I have the following example dataset and as you can see the column X is the class ID, column Y is each class name, and finally column Z is the other universities class ID used for each subject. The goal is to get X, and Z with a grouping by X and get the most common ID used by Z (Other universities).
Sheet 1:
X | Y | Z |
---|---|---|
123 | 22 | 122 |
123 | 22 | 123 |
123 | 22 | 122 |
256 | 21 | 256 |
256 | 21 | 255 |
341 | 33 | 400 |
341 | 33 | 400 |
The outcome should be:
X | Z |
---|---|
123 | 122 |
256 | 255 |
341 | 400 |
I tried by adding the following query, but it is only returning the maximum from all the the table but not only for each value in column Z.
SELECT Sheet1.X, Sheet1.Z
FROM Sheet1
GROUP BY Sheet1.X, Sheet1.Z
HAVING COUNT(Sheet1.Z) =
(SELECT MAX(sheet2.count) FROM
(SELECT Sheet1.X, Sheet1.Z, COUNT(Sheet1.Z) AS count
FROM Sheet1
GROUP BY Sheet1.X, Sheet1.Z) as sheet2);
Any suggestion of what I am doing wrong?
This is a real pain in MS Access.

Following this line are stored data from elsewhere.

Computed values

| Compound | Case | Theory | Remark | Result |
|---|---|---|---|---|
| gas-phase reaction Li(NEtMe) → Li + NEtMe | - | ωB97M(2)//PBE0-D3(BJ) | not checked against measurements | bond dissociation enthalpy at 298 K 242.9 kJ mol⁻¹ |
| gas-phase reaction SiH3(StBu) → SiH3 + StBu | - | PBE0-D3(BJ) | not checked against measurements | bond dissociation enthalpy at 298 K 344.2 kJ mol⁻¹; ΔS(298 K, 1 bar) for the reaction 159 J/(mol K) |
| gas-phase reaction Zn(allyl)Cl → ZnCl + allyl | - | CCSD(T)//PBE0-D3(BJ) | not checked against measurements; the program warned about an electronic state | bond dissociation enthalpy at 298 K 261.4 kJ mol⁻¹ |
| gas-phase reaction MnH(CO)5 → MnH(CO)4 + CO | - | CCSD(T)//PBE0-D3(BJ) | a large T1 diagnostic | bond dissociation enthalpy at 298 K 188.3 kJ mol⁻¹ |
| gas-phase reaction Te(nPr)2 → Te(nPr) + nPr | - | r2SCAN-D4//PBE0-D3(BJ) | - | bond dissociation enthalpy at 298 K 195.7 kJ mol⁻¹ |
| gas-phase reaction In(NH2)2(NMe2) → In(NH2)2 + NMe2 | - | ωB97M-V//PBE0-D3(BJ) | not checked against measurements | bond dissociation enthalpy at 298 K 239.0 kJ mol⁻¹; Gibbs free energy change of the reaction at 298 K and 1 bar 186 kJ mol⁻¹; Gibbs free energy change of the reaction at 500 K and 1 bar 148 kJ mol⁻¹; Gibbs free energy change of the reaction at 700 K and 1 bar 111 kJ mol⁻¹ |
| gas-phase reaction GeMe3(NHiPr) → GeMe3 + NHiPr | - | PBE0-D3(BJ) | not checked against measurements | bond dissociation enthalpy at 298 K 330.4 kJ mol⁻¹; ΔS(298 K, 1 bar) for the reaction 189 J/(mol K) |
| gas-phase reaction AuMe(NCMe) → AuMe + MeCN | NCMe: acetonitrile | r2SCAN-D4//PBE0-D3(BJ) | this method missed its lab check | bond dissociation enthalpy at 298 K 113.8 kJ mol⁻¹ |
| gas-phase reaction SnH3(OMe) → SnH2(OMe) + H | - | r2SCAN-D4//PBE0-D3(BJ) | - | bond dissociation enthalpy at 298 K 294.9 kJ mol⁻¹ |
| gas-phase reaction GeH3(OtBu) → GeH2(OtBu) + H | - | PBE0-D3(BJ) | - | bond dissociation enthalpy at 298 K 330.5 kJ mol⁻¹; ΔS(298 K, 1 bar) for the reaction 119 J/(mol K) |
| gas-phase reaction VCl3(SMe) → VCl3 + SMe | - | CCSD(T)//PBE0-D3(BJ) | not checked against measurements; the program warned about an electronic state | bond dissociation enthalpy at 298 K 248.2 kJ mol⁻¹ |
| gas-phase reaction TaCl5(C2H4) → TaCl5 + C2H4 | - | PBE0-D3(BJ) | not checked against measurements | bond dissociation enthalpy at 298 K 27.0 kJ mol⁻¹; ΔS(298 K, 1 bar) for the reaction 144 J/(mol K) |
| gas-phase reaction SbH2(NH2) → SbH2 + NH2 | - | ωB97M-V//PBE0-D3(BJ) | not checked against measurements | bond dissociation enthalpy at 298 K 253.4 kJ mol⁻¹; Gibbs free energy change of the reaction at 298 K and 1 bar 210 kJ mol⁻¹; Gibbs free energy change of the reaction at 500 K and 1 bar 181 kJ mol⁻¹; Gibbs free energy change of the reaction at 700 K and 1 bar 152 kJ mol⁻¹ |
| gas-phase reaction ZnCl(OAc) → ZnCl + OAc | - | PBE0-D3(BJ) | not checked against measurements | bond dissociation enthalpy at 298 K 401.7 kJ mol⁻¹; ΔS(298 K, 1 bar) for the reaction 166 J/(mol K) |
| the gas-phase reaction Ru(PF3)4 → Ru(PF3)3 + PF3 | - | ωB97M-V//PBE0-D3(BJ) | this method missed its lab check; a ground state's spin is unsure | bond dissociation enthalpy at 298 K 174.9 kJ mol⁻¹; Gibbs free energy change of the reaction at 298 K and 1 bar 122 kJ mol⁻¹; Gibbs free energy change of the reaction at 500 K and 1 bar 84 kJ mol⁻¹; Gibbs free energy change of the reaction at 700 K and 1 bar 46 kJ mol⁻¹ |
| gas-phase reaction GaH2(NCO) → GaH2 + NCO | - | PBE0-D3(BJ) | not checked against measurements | bond dissociation enthalpy at 298 K 437.2 kJ mol⁻¹; ΔS(298 K, 1 bar) for the reaction 146 J/(mol K) |
| gas-phase reaction AlF3(NH3) → AlF3 + NH3 | - | ωB97M(2)//PBE0-D3(BJ) | this method missed its lab check | bond dissociation enthalpy at 298 K 163.8 kJ mol⁻¹ |
| the gas-phase reaction ZrCl4 → ZrCl3 + Cl | - | ωB97M-V//PBE0-D3(BJ) | not checked against measurements | bond dissociation enthalpy at 298 K 473.1 kJ mol⁻¹; Gibbs free energy change of the reaction at 298 K and 1 bar 430 kJ mol⁻¹; Gibbs free energy change of the reaction at 500 K and 1 bar 401 kJ mol⁻¹; Gibbs free energy change of the reaction at 700 K and 1 bar 372 kJ mol⁻¹ |
| gas-phase reaction MoO2(NEtMe)2 → MoO2(NEtMe) + NEtMe | - | PBE0-D3(BJ) | not checked against measurements | bond dissociation enthalpy at 298 K 316.7 kJ mol⁻¹; ΔS(298 K, 1 bar) for the reaction 202 J/(mol K) |
| gas-phase reaction La(NEt2)3 → La(NEt2)2 + NEt2 | - | r2SCAN-D4//PBE0-D3(BJ) | not checked against measurements | bond dissociation enthalpy at 298 K 311.0 kJ mol⁻¹ |
| gas-phase reaction Co(MeCp)(C4H6) → Co(MeCp) + butadiene | C4H6: butadiene | r2SCAN-D4//PBE0-D3(BJ) | not checked against measurements | bond dissociation enthalpy at 298 K 316.1 kJ mol⁻¹ |
| gas-phase reaction Mo(PF3)3 → Mo(PF3)2 + PF3 | - | PBE0-D3(BJ) | this method missed its lab check; a ground state's spin is unsure | bond dissociation enthalpy at 298 K 264.3 kJ mol⁻¹; ΔS(298 K, 1 bar) for the reaction 211 J/(mol K) |
| gas-phase reaction Zr(NMe2)4(PH3) → Zr(NMe2)4 + PH3 | - | CCSD(T)//PBE0-D3(BJ) | not checked against measurements | bond dissociation enthalpy at 298 K 17.4 kJ mol⁻¹ |
| gas-phase reaction Nb(OtBu)5 → Nb(OtBu)4 + OtBu | - | ωB97M(2)//PBE0-D3(BJ) | not checked against measurements | bond dissociation enthalpy at 298 K 366.1 kJ mol⁻¹ |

But if you want one row per X
, then you can do:
SELECT s1.X, s1.Z
FROM Sheet1 as s1
GROUP BY s1.X, s1.Z
HAVING s1.Z = (SELECT TOP (1) s2.Z
FROM Sheet1 as s2
WHERE s2.X = s1.X
GROUP BY s2.Z
ORDER BY COUNT(*) DESC, s2.Z
);
If you want multiple rows in the event of ties, then use:
SELECT s1.X, s1.Z
FROM Sheet1 as s1
GROUP BY s1.X, s1.Z
HAVING COUNT(*) IN (SELECT TOP (1) COUNT(*)
FROM Sheet1 as s2
WHERE s2.X = s1.X
GROUP BY s2.Z
);
I should note that this would be simpler in just about any other database.